EXERCISES TO COMPLETE —
1. According to the text on Agile and waterfall contracts, how far into a waterfall project do planned deliverables typically start being missed?
2. List all the reasons that the text on Agile and waterfall contracts names, after the words "a multitude of reasons such as", for missed deliverables.

[SOURCE TEXT Boundary: Start]

The next area I want to look at is how and where do we start investing in Agile transformation and establish the new capabilities that will lead to us productivity and delivery nirvana?

The first step is to look at the value of ‘customer collaboration vs. contract negotiation’, which requires a rethink of the fundamental way the industry negotiates and collaborates on commercial contracts with SAP services vendors.

Current waterfall based contracts are often hundreds of pages long and created and debated by lawyers from both sides with clauses that cover exact plans and milestones, detailed schedules, damages, timeframes, requirements and technical scope, resource characteristics and composition, responsibilities and deliverables, over periods of many months and even years.

More often than not, traditional waterfall budgets and contracts are at the ‘big’ end of the budget scale and based on fixed price, fixed scope and fixed timelines. They generally end up with many expensive change requests and often become troubled and fail to deliver. This can see engagement escalating into massive blowouts and litigation slinging matches.

Typically, waterfall projects start missing the planned deliverables from about 70-80 per cent into the project. This can occur for a multitude of reasons such as unclear requirements, hidden complexities, lack of test data, disjointed teams, lack of executive support, unproven technologies and then penalties start kicking in and fights around contractual scope change start, leading to further blowouts.

[SOURCE TEXT Boundary: End]
[DATA FOR REVIEW Boundary: Start]

S18 -0.04857 -0.00831 0.15736
S19 0.00014 0.00005 -0.00198
S20 0.00478 0.00005 0.00261
S21 -0.00018 -0.00157 -0.00122
S22 0.02852 0.02147 0.02715
S23 0.00015 -0.00170 -0.00250
S24 0.00012 -0.00295 0.00174
S25 0.00047 0.00025 0.00076
S26 -0.00034 -0.00117 -0.00261
S27 -0.00055 0.00165 -0.00001
S28 -0.00164 -0.00013 0.00280
S29 0.00123 0.00212 -0.00086
S30 0.00261 -0.00145 0.00124
S31 -0.00679 0.00701 0.00210
S32 0.00343 -0.00726 0.01140
S33 -0.00155 -0.00028 -0.00207
S34 0.00015 0.00115 0.00198
S35 0.00019 0.00035 -0.00180
S36 -0.00141 -0.00041 -0.00013
K1 0.00000 -0.00046 0.00048
K2 0.00136 0.00197 -0.00008
K3 0.00100 -0.00043 0.00110
K4 0.00009 0.00075 0.00211
As1 0.00065 -0.00049 0.00175
As2 -0.00050 -0.00325 0.00011
As3 0.00033 -0.00027 -0.00103
As4 0.00013 -0.00191 0.00023
As5 0.00009 0.00255 0.00172
As6 0.03850 -0.01447 -0.20005
As7 -0.00315 -0.00009 -0.00711
As8 0.00049 0.00387 0.00128
As9 -0.00013 -0.00018 0.00234
As10 0.00092 -0.00143 -0.00524
As11 -0.00225 -0.00265 -0.00100
As12 -0.00069 -0.00042 0.00032
Rb1 0.00018 0.00064 0.00113
Rb2 -0.00089 -0.00218 0.00204
Rb3 0.00066 0.00049 0.00080
Rb4 -0.00034 -0.00009 0.00034
Ag1 0.00136 -0.00038 0.00066
Ag2 -0.00070 -0.00031 0.00076
Hg1 -0.01860 0.00505 0.00374
Hg2 -0.00144 -0.00042 -0.00189

As6 moved by 0.00084 0.00093 -0.01495
S1 0.00114 0.00180 0.00218
S2 0.00037 -0.00111 -0.00010
S3 0.00091 0.00210 0.00011
S4 0.00161 0.00125 -0.00048
S5 0.00013 -0.00081 0.00094
S6 -0.00164 0.00179 -0.00197
S7 0.00103 0.00010 -0.00323
S8 -0.00082 -0.00064 0.00183
S9 -0.00191 0.00005 -0.00185
S10 0.00075 0.00252 -0.00147
S11 -0.00032 -0.00140 -0.00130
S12 -0.00196 -0.00138 0.00105
S13 -0.00178 -0.00057 0.00554
S14 -0.00066 -0.00179 -0.00057
S15 0.00140 -0.00099 0.00341
S16 -0.00046 0.00071 0.00163
S17 0.00190 0.00075 -0.00037
S18 0.04389 0.00711 -0.14339
S19 -0.00061 0.00113 -0.00039
S20 -0.00126 -0.00061 -0.00241
S21 -0.00040 -0.00184 -0.00075
S22 -0.02898 -0.02093 -0.02618
S23 0.00029 -0.00100 -0.00243
S24 0.00042 -0.00116 -0.00036
S25 0.00035 0.00072 0.00137
S26 -0.00001 -0.00074 -0.00074
S27 -0.00053 0.00175 0.00002
S28 0.00057 0.00049 0.00109
S29 0.00103 0.00010 0.00030
S30 -0.00482 0.00083 -0.00338
S31 0.01071 -0.01218 -0.00460
S32 -0.00401 0.01001 -0.00922
S33 -0.00146 0.00055 -0.00236
S34 -0.00023 0.00010 -0.00031
S35 0.00030 0.00045 -0.00162
S36 -0.00045 -0.00017 -0.00045
K1 0.00005 -0.00020 0.00060
K2 0.00014 -0.00313 -0.00140
K3 0.00096 -0.00027 0.00036
K4 0.00018 0.00097 0.00063
As1 0.00058 -0.00080 0.00094
As2 0.00034 -0.00248 -0.00185
As3 -0.00027 0.00085 -0.00154
As4 0.00033 -0.00190 0.00060
As5 -0.00021 0.00156 -0.00077
As6 -0.03385 0.01873 0.18942
As7 0.00030 0.00133 0.00323
As8 -0.00143 0.00044 -0.00465
As9 -0.00040 -0.00169 0.00158
As10 0.00079 0.00117 0.00322
As11 0.00153 0.00007 -0.00029
As12 -0.00071 -0.00069 -0.00004
Rb1 0.00031 -0.00035 0.00032
Rb2 -0.00112 0.00171 -0.00137
Rb3 0.00026 0.00071 -0.00106
Rb4 -0.00042 -0.00028 0.00081
Ag1 0.00125 -0.00001 0.00098
Ag2 -0.00066 0.00016 0.00079
Hg1 0.01774 -0.00544 -0.00193
Hg2 -0.00019 0.00252 0.00185

As7 moved by 0.01500 -0.00005 0.00000
S1 0.00103 0.00203 0.00248
S2 0.00000 -0.00121 -0.00113
S3 0.00103 0.00198 0.00008
S4 0.00158 0.00122 -0.00049
S5 -0.00082 -0.00077 0.00080
S6 0.00316 0.00069 -0.00236
S7 0.00069 0.00053 -0.00171
S8 -0.00090 -0.00224 0.00162
S9 -0.00182 -0.00002 -0.00198
S10 0.00103 0.00680 0.00846
S11 -0.00054 -0.00126 -0.00138
S12 0.06265 -0.05390 -0.03203
S13 0.00082 0.00064 -0.00113
S14 0.00038 -0.00208 -0.00083
S15 0.00144 -0.00121 0.00305
S16 -0.00018 0.00067 0.00136
S17 0.01705 -0.00189 0.00061
S18 0.00247 0.00036 0.00562
S19 -0.00329 -0.00331 -0.01327
S20 0.09149 0.04461 0.03571
S21 -0.00043 -0.00135 -0.00107
S22 0.00109 -0.00223 0.00222
S23 0.00018 -0.00138 -0.00248
S24 0.00009 -0.00302 0.00075
S25 0.00040 0.00046 0.00117
S26 -0.00017 -0.00083 -0.00176
S27 -0.00040 0.00187 0.00016
S28 -0.00068 0.00009 0.00220
S29 0.00108 0.00096 -0.00035
S30 -0.00098 -0.00006 -0.00092
S31 0.00191 -0.00140 -0.00051
S32 -0.00021 0.00100 0.00088
S33 -0.00137 0.00025 -0.00216
S34 0.00018 0.00072 0.00066
S35 0.00009 0.00030 -0.00162
S36 -0.00124 0.00074 0.00008
K1 0.00000 -0.00036 0.00027
K2 0.00088 -0.00045 -0.00073
K3 0.00097 -0.00032 0.00075
K4 0.00012 0.00088 0.00136
As1 0.00107 -0.00063 0.00191
As2 -0.01452 -0.00084 0.00022
As3 0.00202 -0.00059 -0.00108
As4 0.00004 -0.00191 0.00004
As5 0.00037 0.00140 0.00011
As6 0.00670 0.00191 -0.00212
As7 -0.17160 0.01317 -0.00776
As8 0.00000 0.00258 -0.00217
As9 -0.00022 -0.00094 0.00204
As10 0.00040 0.00019 -0.00098
As11 -0.00043 -0.00103 -0.00039
As12 -0.00068 -0.00065 0.00004
Rb1 0.00108 0.00009 0.00195
Rb2 0.00004 -0.00032 0.00043
Rb3 0.00077 0.00038 0.00006
Rb4 -0.00042 -0.00004 0.00045
Ag1 0.00090 0.00080 0.00053
Ag2 -0.00063 -0.00036 0.00081
Hg1 -0.00371 0.00068 0.00151
Hg2 0.00004 -0.00137 0.00201

As7 moved by -0.01500 0.00005 0.00000
S1 0.00126 0.00228 0.00185
S2 0.00068 -0.00100 0.00002
S3 0.00071 0.00191 -0.00011
S4 0.00165 0.00114 -0.00050
S5 0.00090 -0.00020 0.00103
S6 -0.00638 0.00285 -0.00101
S7 -0.00003 0.00098 -0.00162
S8 -0.00021 0.00031 0.00213
S9 -0.00184 -0.00003 -0.00188
S10 0.00058 -0.00227 -0.01144
S11 -0.00029 -0.00131 -0.00143
S12 -0.06372 0.04981 0.03555
S13 0.00053 0.00065 0.00196
S14 -0.00150 -0.00214 -0.00369
S15 0.00152 -0.00126 0.00309
S16 -0.00037 0.00057 0.00138
S17 -0.01570 0.00189 0.00363
S18 -0.00232 -0.00072 -0.00095
S19 0.00272 0.00445 0.01108
S20 -0.09349 -0.04869 -0.03653
S21 -0.00014 -0.00206 -0.00090
S22 -0.00191 0.00263 -0.00110
S23 0.00027 -0.00132 -0.00246
S24 0.00043 -0.00107 0.00067
S25 0.00042 0.00052 0.00095
S26 -0.00017 -0.00107 -0.00158
S27 -0.00068 0.00154 -0.00015
S28 -0.00041 0.00027 0.00170
S29 0.00115 0.00124 -0.00019
S30 -0.00129 -0.00056 -0.00128
S31 0.00198 -0.00343 -0.00191
S32 -0.00038 0.00152 0.00139
S33 -0.00164 0.00003 -0.00228
S34 -0.00031 0.00050 0.00095
S35 0.00040 0.00050 -0.00181
S36 -0.00058 -0.00134 -0.00066
K1 0.00005 -0.00030 0.00083
K2 0.00061 -0.00078 -0.00075
K3 0.00098 -0.00037 0.00070
K4 0.00015 0.00084 0.00137
As1 0.00016 -0.00066 0.00078
As2 0.01443 -0.00485 -0.00203
As3 -0.00199 0.00124 -0.00152
As4 0.00042 -0.00188 0.00081
As5 -0.00049 0.00272 0.00086
As6 -0.00665 0.00184 0.00058
As7 0.17168 -0.00513 0.00519
As8 -0.00094 0.00174 -0.00124
As9 -0.00030 -0.00095 0.00188
As10 0.00134 -0.00035 -0.00088
As11 -0.00023 -0.00152 -0.00090
As12 -0.00071 -0.00045 0.00024
Rb1 -0.00061 0.00022 -0.00049
Rb2 -0.00206 -0.00009 0.00021
Rb3 0.00014 0.00080 -0.00032
Rb4 -0.00035 -0.00033 0.00071
Ag1 0.00170 -0.00117 0.00108
Ag2 -0.00072 0.00022 0.00075
Hg1 0.00315 -0.00120 0.00039
Hg2 -0.00162 0.00329 -0.00218

As7 moved by -0.00301 0.01469 0.00000
S1 0.00094 0.00249 0.00353
S2 0.00020 -0.00049 -0.00081
S3 0.00076 0.00215 -0.00003
S4 0.00167 0.00084 -0.00052
S5 -0.00061 0.00071 -0.00005
S6 -0.00365 -0.00095 0.00171
S7 0.00049 0.00040 -0.00184
S8 -0.00039 -0.00162 0.00159
S9 -0.00193 0.00002 -0.00197
S10 0.00001 0.00369 -0.01627
S11 -0.00031 -0.00091 -0.00138
S12 -0.06448 0.07575 0.04782
S13 0.00038 0.00030 -0.00068
S14 -0.00051 -0.00200 -0.00152
S15 0.00147 -0.00130 0.00303
S16 -0.00003 0.00084 0.00138
S17 -0.00362 0.02376 -0.03421
S18 0.00249 0.00033 0.00254
S19 0.00120 0.00635 -0.01138
S20 0.03121 0.03076 0.02309
S21 -0.00051 -0.00116 -0.00097
S22 -0.00305 0.00284 -0.00188
S23 0.00028 -0.00162 -0.00242
S24 0.00039 -0.00133 0.00010
S25 0.00042 0.00006 0.00121
S26 -0.00021 -0.00131 -0.00165
S27 -0.00069 0.00145 -0.00004
S28 -0.00060 0.00010 0.00213
S29 0.00125 0.00013 -0.00012
S30 -0.00141 -0.00245 -0.00099
S31 0.00045 -0.00196 -0.00087
S32 -0.00085 0.00053 0.00013
S33 -0.00156 0.00001 -0.00220
S34 -0.00058 0.00037 0.00020
S35 0.00033 0.00038 -0.00172
S36 -0.00005 -0.00196 -0.00083
K1 0.00000 -0.00042 -0.00013
K2 0.00058 0.00010 -0.00029
K3 0.00098 0.00011 0.00089
K4 0.00012 0.00108 0.00120
As1 0.00077 -0.00062 0.00127
As2 0.00522 0.00645 -0.00115
As3 -0.00149 0.00293 0.00030
As4 0.00004 -0.00270 -0.00052
As5 -0.00011 0.00127 -0.00017
As6 -0.00029 -0.00158 -0.00135
As7 0.03967 -0.16466 -0.00892
As8 -0.00019 0.00272 -0.00146
As9 -0.00024 -0.00057 0.00191
As10 0.00118 0.00176 -0.00125
As11 -0.00023 0.00036 0.00018
As12 -0.00069 -0.00033 0.00008
Rb1 -0.00046 -0.00069 0.00155
Rb2 -0.00115 -0.00149 -0.00064
Rb3 0.00063 0.00130 -0.00118
Rb4 -0.00035 0.00034 0.00045
Ag1 0.00198 -0.00001 0.00059
Ag2 -0.00075 0.00058 0.00143
Hg1 -0.00008 0.00521 0.01052
Hg2 -0.00409 0.01364 -0.00741

As7 moved by 0.00301 -0.01469 0.00000
S1 0.00134 0.00182 0.00081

[DATA FOR REVIEW Boundary: End]

SOLUTIONS TO THE PROBLEMS —
1. From about 70-80 per cent into the project.

2.
- Unclear requirements
- Hidden complexities
- Lack of test data
- Disjointed teams
- Lack of executive support
- Unproven technologies